In November 1956, the Constituent Assembly of J&K adopted its own constitution, which came into force on 26 January 1957. J&K thus acquired the distinction of having a separate constitution for the administration of the state, in place of the provisions of Part VI of the Constitution of India which govern all the other states and UTs of the country.
In a nutshell
- Special Status granted to J&K in light of the extraordinary circumstances during which it became ‘part’ of India. This Special Status forms the core of Article 370 of the Constitution of India.
- Initially, with respect to J&K, the Government of India had jurisdiction on only three subjects: defence, communication, and foreign affairs. In short, only laws on these subjects would apply to J&K. This was in vogue till 1954.
- In 1954, the Government of India’s jurisdiction in J&K was extended to all Union subjects listed in the Seventh Schedule. The Seventh Schedule (in the Constitution of India) divides subjects for law-making into three separate lists – Union List, State List, and Concurrent List. On subjects listed in the Union List, only the Parliament of India can make laws and these would extend to all states and UTs.
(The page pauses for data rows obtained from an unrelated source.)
Computed values

HSE06 predicts that the (100) surface plane of hafnium titanate [I-4m2, #119] (7.8 Å film) has a theoretical energy band gap of 4.63 eV. Experiment gives HfTiO4 (orthorhombic, Pbcn) an optical gap of 3.42 eV (film, as deposited, indirect allowed transition, XPS Hf:Ti 0.48:0.52, optical absorption).
PBEsol predicts that B substituting for C (site 2 of 2) in 4H-SiC [P63mc] (1 in 16) (remark: doubtful) has a substitution energy E_sub of 2.06 eV.
PBE predicts that the (110) surface plane of InScN2 [P4/mmm, #123] (6.8 Å film) has a surface energy of 0.89 J/m2.
PBE+D3(BJ) gives a 2D slab of α-titanium nitride iodide [Pmmn, #59] (1 layer) a work function of 5.27 eV.
PBE predicts that a (001)-cut slab of titanium monosilicide (about 10 Å thick) has a work function of 4.08 eV.
SevenNet-0 (machine-learned potential) predicts that CrAu3 [Pm-3m] has a ΔEf of 0.06 eV per atom.
LDA gives the (11-20) surface plane of Zn4S3Se [P3m1, #156] (5.7 Å film) a surface energy of 0.58 J/m2.
PBEsol predicts that the (101) surface plane of Co2SrAs2 [I4/mmm, #139] (3.7 Å film) has a surface energy of 1.14 J/m2.
rSCAN predicts that a 2D slab of Ge4S5Se3 (remark: doubtful) has an E_vac − E_CBM of 5.72 eV.
PBE+D3(BJ) predicts that VMo3S7Se [Cm, #8] has a D(E) averaged from about 0.4 eV below to about 0.4 eV above EF of 0.257 states/eV per atom.
LDA predicts that a (11-20)-cut slab of sodium yttrium tetrafluoride (about 8 Å thick ({110} on the underlying cubic axes), with Sc for the outermost Y) has a theoretical Eg (direct) of 6.450 eV.
PBE predicts that breithauptite (SbNi) [P6_3/mmc, #194] has a volume of 17.8 Å³/atom. In experiments on it, the volume is 17.22 Å³/atom (diffraction).
PBEsol gives the (100) surface of MgCdSe2 [Pmn21] (8.5 Å film) a surface energy of 0.41 J/m2.
PBE gives the (100) surface plane of stannite copper cadmium germanium selenide (11.5 Å film) an E_vac − E_CBM of 4.71 eV.
PBEsol predicts that the (001) surface plane of alpha-PbO2-type tin(IV) oxide (7.9 Å film) has a valence band maximum below the vacuum level of 7.29 eV. Measurements on SnO2 (P42/mnm) find an ionisation energy of 7.9 eV.
MACE-MPA-0 (machine-learned potential) predicts that luzonite Ga3AlAs4 [P-43m, #215] has a volume of 23.6 Å³/atom.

- In 1956, the J&K adopted its own constitution.
- Some important provisions that separate J&K from other states are those that relate to permanent residents and their rights; the non-applicability of Emergency provisions on the grounds of ‘internal disturbance’ without the concurrence of J&K government; and that without the consent of the state legislature, the name and boundaries of the state cannot be altered.
- So, in a true sense, the autonomy enjoyed by J&K has eroded substantially from the time it merged with the Union of India, especially through the 1952 and 1954 agreements.
- However, the fact remains that any provision in Article 370 can be changed only with the consent of the J&K legislature.
- Article 352 under which national emergency is declared and Article 360 through which financial emergency can be declared cannot be applied in Kashmir.
- While a citizen of India has only Indian citizenship, people of J&K have two citizenships.
- Anti Defection Law is not applicable to J&K. Under anti-defection law, if an MP or MLA crosses over to another political party, she/he is disqualified by the speaker. In other words, such defecting MP or MLA can no longer remain a member of the house.
- No outsider, i.e., citizens of India other than those residing in J&K, can buy property in J&K state. In short, a non-J&K resident can not buy property in that state.
- Gift tax, Wealth tax, Urban Land Ceiling Act and intermarriage with other Indian nationals do not operate in J&K.
Can the Central Government revoke (remove) Article 370?
Yes, at least in theory. Clause 3 of Article 370 states that the “President may, by public notification, declare that this Article shall cease to be operative but only on the recommendation of the Constituent Assembly of the state”.
In other words, Article 370 can be revoked only if a new Constituent Assembly of Jammu and Kashmir is convened and is willing to recommend its revocation.
Of course, Parliament has the power to amend the Constitution of India to change this provision. But if such change does occur, it can be challenged in a court of law. Most legal experts believe that such revocation (removal) of Article 370 is easier said than done.